Rev. Miller Pleads Guilty To Charges In Oldham CountyJun 9, 2003 | The Courier-Journal
The Rev. Louis E. Miller pleaded guilty this morning to 14 charges of sexually molesting children in Oldham County in the 1970s. The plea was less than two weeks after beginning a 20-year sentence for a similar plea in Jefferson County.
"I plead guilty," the 72-year-old priest said after each of the 14 counts was read against him. They described how Miller molested seven boys and one girl while serving at St. Aloysius Church in Pewee Valley between 1973 and 1975.
Dressed in an orange prison jumpsuit, his head newly shaven, Miller told Oldham Circuit Judge Paul Rosenblum he didn't remember all of his offenses but was willing to plead guilty to the charges of indecent or immoral practices with another.
Citing a hearing problem, Miller stood at the judge's bench as Rosenblum read the charges.
Miller has been at a LaGrange correctional center since May 27, when Jefferson Circuit Judge Ann O'Malley Shake sentenced him to 20 years in prison. Miller pleaded guilty earlier this year to 50 counts of molesting children in Jefferson County between 1957 and 1982.
Miller, who was indicted on the Oldham County charges last July, entered an "open plea," according to his lawyer, David Lambertus. The plea meant that Miller made no agreement with prosecutors on a possible sentence.
His sentencing is scheduled for Aug. 18.
Commonwealth's Attorney Kim Snell said he wanted to read a presentencing report before recommending a sentence, but he said he would oppose probation or shock probation.
Michael Turner, one of at least four of Miller's Oldham County victims to attend the court proceeding, said afterward he supported a consecutive sentence that would lengthen Miller's time in prison. "I think he's at high risk still," said Turner, who now lives in Louisville.
Miller is at the center of the Archdiocese of Louisville's problems concerning allegations of sexual abuse by priests.
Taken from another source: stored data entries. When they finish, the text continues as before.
Cu 2.39 4.16 4.652
Cu -6.589 7.168 4.652
Cu -0.605 7.182 4.654
Cu -3.588 10.165 4.659
Al -4.559 2.145 5.802
Al -1.537 3.221 5.767
Al -5.656 5.133 5.814
Al 0.347 5.115 5.767
Al -8.66 6.248 5.793
Al 3.331 6.232 5.772
Al -2.694 6.265 5.768
Al -4.578 8.151 5.837
Al -7.535 9.216 5.798
Al -1.553 9.232 5.827
Al -5.642 11.108 5.806
Al 1.399 2.175 5.902
Cu -0.629 1.146 7.065
Cu -3.593 4.189 7.091
Cu 2.428 4.207 7.06
Cu -6.607 7.189 7.103
Cu -0.617 7.168 7.098
Cu -3.61 10.179 7.113
Al -1.466 5.037 7.857
Al -2.705 2.089 8.014
Al 1.488 6.275 8.017
Al -5.688 3.277 8.064
Al -7.543 5.138 8.086
Al 4.418 5.141 8.121
Al -4.541 6.248 8.075
Al -10.512 6.265 8.065
Al -8.666 8.123 8.069
Al -2.706 8.083 8.064
Al -5.702 9.273 8.094
Cl -0.194 3.788 9.071
C -5.985 8.348 11.644
C -4.981 9.352 11.643
C -1.192 0.562 11.7
C -2.585 0.964 11.696
C -0.189 1.566 11.745
C -2.987 2.358 11.701
C -4.382 2.762 11.671
C -7.182 3.556 11.662
C -8.575 3.96 11.653
C -4.786 4.155 11.671
C -6.179 4.559 11.663
C 2.805 4.559 11.707
C -2.389 4.753 11.727
C -3.782 5.157 11.683
C -8.98 5.353 11.652
C -10.373 5.759 11.664
C -1.385 5.756 11.736
C -6.583 5.952 11.655
C 2.403 5.952 11.699
C -7.977 6.356 11.653
C 1.009 6.354 11.711
C -4.186 6.55 11.669
C -5.58 6.955 11.652
C -1.79 7.149 11.693
C -10.778 7.152 11.71
C -3.183 7.554 11.674
C 0.605 7.749 11.676
C -8.382 7.75 11.67
C -9.775 8.155 11.717
C -0.787 8.153 11.675
C -7.378 8.753 11.659
C -3.587 8.947 11.655
C -7.783 10.146 11.671
C -5.386 10.745 11.656
C -6.779 11.15 11.668
C -0.592 2.956 11.813
C -1.984 3.36 11.757
C 1.801 3.557 11.762
C 0.412 3.96 11.829
C 0.008 5.352 11.778
Cu -1.041 0.732 19.603
Cu 1.95 3.729 19.605
Cu -4 3.766 19.594
Cu -6.994 6.765 19.596
Cu -1.006 6.765 19.597
Cu -3.999 9.754 19.599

He has now pleaded guilty to 64 criminal charges, stating that he molested 29 children in two counties between 1957 and 1982.
Archbishop Thomas Kelly removed Miller from parish ministry in 1990 after a victim reported that Miller had abused him years earlier. Miller continued to work as a retirement-home chaplain until he retired in April 2002, just before a flood of allegations against him became public.
Also this morning, representatives for the archdiocese and for plaintiffs suing the church resumed their talks at the Jefferson Club in downtown Louisville in an attempt to resolve 242 pending lawsuits against the church, alleging abuse by Miller as well as dozens of other priests and others associated with the Catholic church.